I made a lexer that takes in custom token rules, and outputs a stream of tokens. Similar too moo.js, my first take at this was a pretty good success, though it was very slow. (There was a bottle neck when matching results, wasn’t using roblox’s pattern references at the time). Coming in at about 3 milliseconds for a 3 lined string, and scaled linearly just about based on the token size. I was comparing it to boat bombers lexer speeds, which was extremely faster, about 0.1 milliseconds for that same string, and only seeing upwards of ~4 milliseconds after I had had enough, seeing my lexer was reaching 30-40 milliseconds. I went back to the drawing board, and after a few frustrating roblox crashes (Had so much trouble with coroutines), I’ve made a faster lexer which can take in custom token and supports type and value transforms. With speeds comparable to boat’s lexer. Some example code is below, same string, invoked in separate coroutines, and outputs how fast both lexers did.
—Edit just realized one of my tokens is messed up :thinking: , as I said i’ll do more tests and make sure everything is optimal for both sides


local tokens = {
	{token = "WS", match = "[ \\t]+"};
	{token = "Comment", match = "//.*\\n?"};
	{token = "String", match = "(['\"])[^\\n]*%1", type = function(inp)
		if inp == "\"\"" or inp == "''" then return "Empty-String" end
	end};
	{token = "INC-String", match = "(['\"])[^\n]+%1", shouldThrow = true};

	{token = "Iden", match = "[a-zA-Z_][a-zA-Z%d_]*", type = function(inp)
		local keyword = {"while", "var", "for", "if", "local"}
		local builtin = {"print", "string"}
		if table.find(keywords, inp) then return "Keywords" elseif table.find(builtins, inp) then return "Global" end
	end};
	{token = "Number", match = "%d(.?)%d*", type = function(inp)
		if string.find(inp, "%.") then
			return "Float"
		end
		return "Number"
	end};
	{token = "Operators", match = "[:;<>/~%*%(%)\\%-=,{}%.#^%+%%]"};
	{token = "newline", match = "\n"};
	{token = "exception", match = ".+",error = true}
}
local lexer = lex.compile(tokens)
local testLex = require(script.ModuleScript)
texbox:GetPropertyChangedSignal("Text"):Connect(function()
	lexer.reset(texbox.Text)
	--My lexer
	local nav = testLex.navigator()
	nav:SetSource(texbox.Text) 
	--Boats lexer
	coroutine.resume(coroutine.create(function()
		local start1 = os.clock()
		for token, src in nav.Next do
			
		end
		print(string.format("Boat's lexer took %.2f ms", (os.clock()-start1)*1000 ))
	end))
	
	coroutine.resume(coroutine.create(function()
		local start2 = os.clock()
		for token in lexer.next do
			
		end
		
		print(string.format("My lexer took %.2f ms", (os.clock()-start2)*1000 ))
	end))
	
	
end)

And after (very limited, i’ll be doing way more and heavier benchmarking later) running and pasting a few simple code samples…BOOM!
image

I’m pretty proud of it, although i’m not too hyped yet, after the further tests, i’ll have to either go back to the drawing board, or I’ll probably release it for public use. Thanks for reading, i’ll have a test link in a few minutes, where you can just open the developer console and see the prints as you type.
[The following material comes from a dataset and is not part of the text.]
Calculated properties

At the DFT-LDA level, Y<sub>4</sub>SeO<sub>2</sub> (R-3m) (remark: doubtful: it includes the strain energy of another functional's geometry) shows a heat of formation of -2.32 eV per atom. According to HSE06+D3(BJ), P<sub>2</sub>S<sub>2</sub>Se (R-3m) has a heat of formation of 0.07 eV per atom. According to DFT (PBEsol), Ta3CoNi2Si3 (P3m1) has a heat of formation of -0.24 eV per atom. At the hybrid DFT (HSE06) level, Y<sub>2</sub>PdAu<sub>3</sub>Ga<sub>4</sub> (P-4m2) shows a heat of formation of -0.74 eV per atom. At the DFT-LDA level, ScHf<sub>3</sub>Co<sub>8</sub> (R3m) (remark: doubtful: it includes the strain energy of another functional's geometry) shows a heat of formation of -0.46 eV per atom. According to hybrid DFT (HSE06), Cd4S3Se (Pmc21) has a heat of formation of -0.75 eV per atom. At the BEEF-vdW level, Cs<sub>3</sub>SbO<sub>4</sub> (Imm2) shows a heat of formation of -1.63 eV per atom. According to DFT-LDA, NiPdSi<sub>2</sub> (P4mm) has a heat of formation of -0.53 eV per atom. At the hybrid DFT (HSE06) level, Mg<sub>3</sub>Cd<sub>2</sub>ZnS<sub>6</sub> (P-4m2) shows a heat of formation of -1.17 eV per atom. At the DFT (r2SCAN) level, Cs<sub>2</sub>NiBrCl<sub>5</sub> (I4mm) shows a heat of formation of -1.40 eV per atom. According to DFT (PBEsol), Ba<sub>2</sub>GaSnAs (P2<sub>1</sub>/m) has a heat of formation of -0.77 eV per atom. According to MS1, C<sub>6</sub>H<sub>12</sub>N<sub>4</sub>O<sub>8</sub>Ge (P-1) (remark: doubtful: it includes the strain energy of another functional's geometry) has a heat of formation of -0.32 eV per atom.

Also: @boatbomber , thanks for the inspiration man, your work really inspires me as a programmer.

1 Like

Your lexer looks pretty cool!

However, your speed comparisons are unfair- you compare your stream to my navigator. My navigator has additional features and tables that slow it down. If you want a better comparison, just use my lexers stream (lexer.scan) and not the nav object.

-- typed on my phone
texbox:GetPropertyChangedSignal("Text"):Connect(function()

    lexer.reset(texbox.Text)

    local start1 = os.clock()
    for token, src in testLex.scan(texbox.Text) do end
    print(string.format("Boat's lexer took %.2f ms", (os.clock()-start1)*1000 ))
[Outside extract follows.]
First-principles data

| formula | symmetry | functional | mean plasma energy ħω_p [eV] |
|---|---|---|---|
| HfNi4Cu | P63mc | r²SCAN, from the Fermi surface | 2.37 |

    local start2 = os.clock()
    for token in lexer.next do end
    print(string.format("My lexer took %.2f ms", (os.clock()-start2)*1000 ))

end)

PS: It’s awesome to see people inspired by my work, and that inspires me in turn! Thank you!

6 Likes

Wow, this looks really cool! And interesting to learn from. As always, glad to see that boatbomber is inspiring everyone to create modules/plugins (me included lol)
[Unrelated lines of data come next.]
ZrSn$_{3}$GeC$_{3}$ (space group R3m, rhombohedral) by PET-MAD-S 1.6 (machine-learned potential) -> shear modulus (Hill average) 40.26 GPa, Young's modulus (Hill average) 107.3 GPa, highest zone-centre vibration of the computed cell 614.4 cm⁻¹, energy of mixing from Sn4GeC3 and Zr4GeC3 in the P-43m structure 41.30 meV/atom
MnC2O6 (space group P21/c, No. 14), isolated sheet, 1 layer thick by LDA+U -> ionization energy 8.62 eV
TaW3Se8 (space group Pmm2) by GFN1-xTB (tight binding) -> bulk modulus 56 GPa
hexagonal La$_{2}$O$_{3}$ (space group P$\bar{3}$m1, trigonal), neutral missing O atom (6-fold site), 30-atom cell by HSE06@PBE -> theoretical widest gap near the Fermi level 4.038 eV, theoretical gap between filled and empty levels 1.140 eV; vs experiment: undoped La2O3 (P-3m1): band gap = 5.4 eV (single crystal, optical absorption edge)
HfTiGe2Si2 (space group F222), (110) surface, 8.6 Å film by optB88-vdW -> work function 4.00 eV
ordered In$_{0.25}$Ga$_{0.25}$Al$_{0.5}$N (11$\bar{2}$0) (space group P3m1, trigonal), 6.5 Å film by LDA (remark: doubtful: it includes the strain energy of another functional's geometry) -> surface energy 1.80 J/m2
ordered Ga$_{0.2}$Al$_{0.8}$As (space group Imm2, orthorhombic), neutral missing As atom (next to 4 Al), 30-atom cell by PBE+D4 (remark: doubtful: the moment doesn't fit the electron count, so bands are partly filled on this k-mesh) -> net spin moment of the cell 0.889 μB, largest spin moment on one atom 0.231 μB
CsCl-type CoFe, neutral antisite Co on the Fe sublattice, 32-atom cell by PBEsol -> density of states within about 0.4 eV of the Fermi level 0.776 states/eV per atom, spin polarisation near the Fermi level -59.48 %, net spin moment of the cell 71.46 μB, largest spin moment on one atom 2.785 μB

I find those whole token system confusing, but it‘s probably because I know nothing about lexers.

Why? That‘s already something!

1 Like

Got it, i’ll be testing with that instead of navigator, thanks!

Because my main goal is faster speeds than boat’s, if i get blown out of the water later i’d be much more bummed out, but I see what you mean. Thank you!

1 Like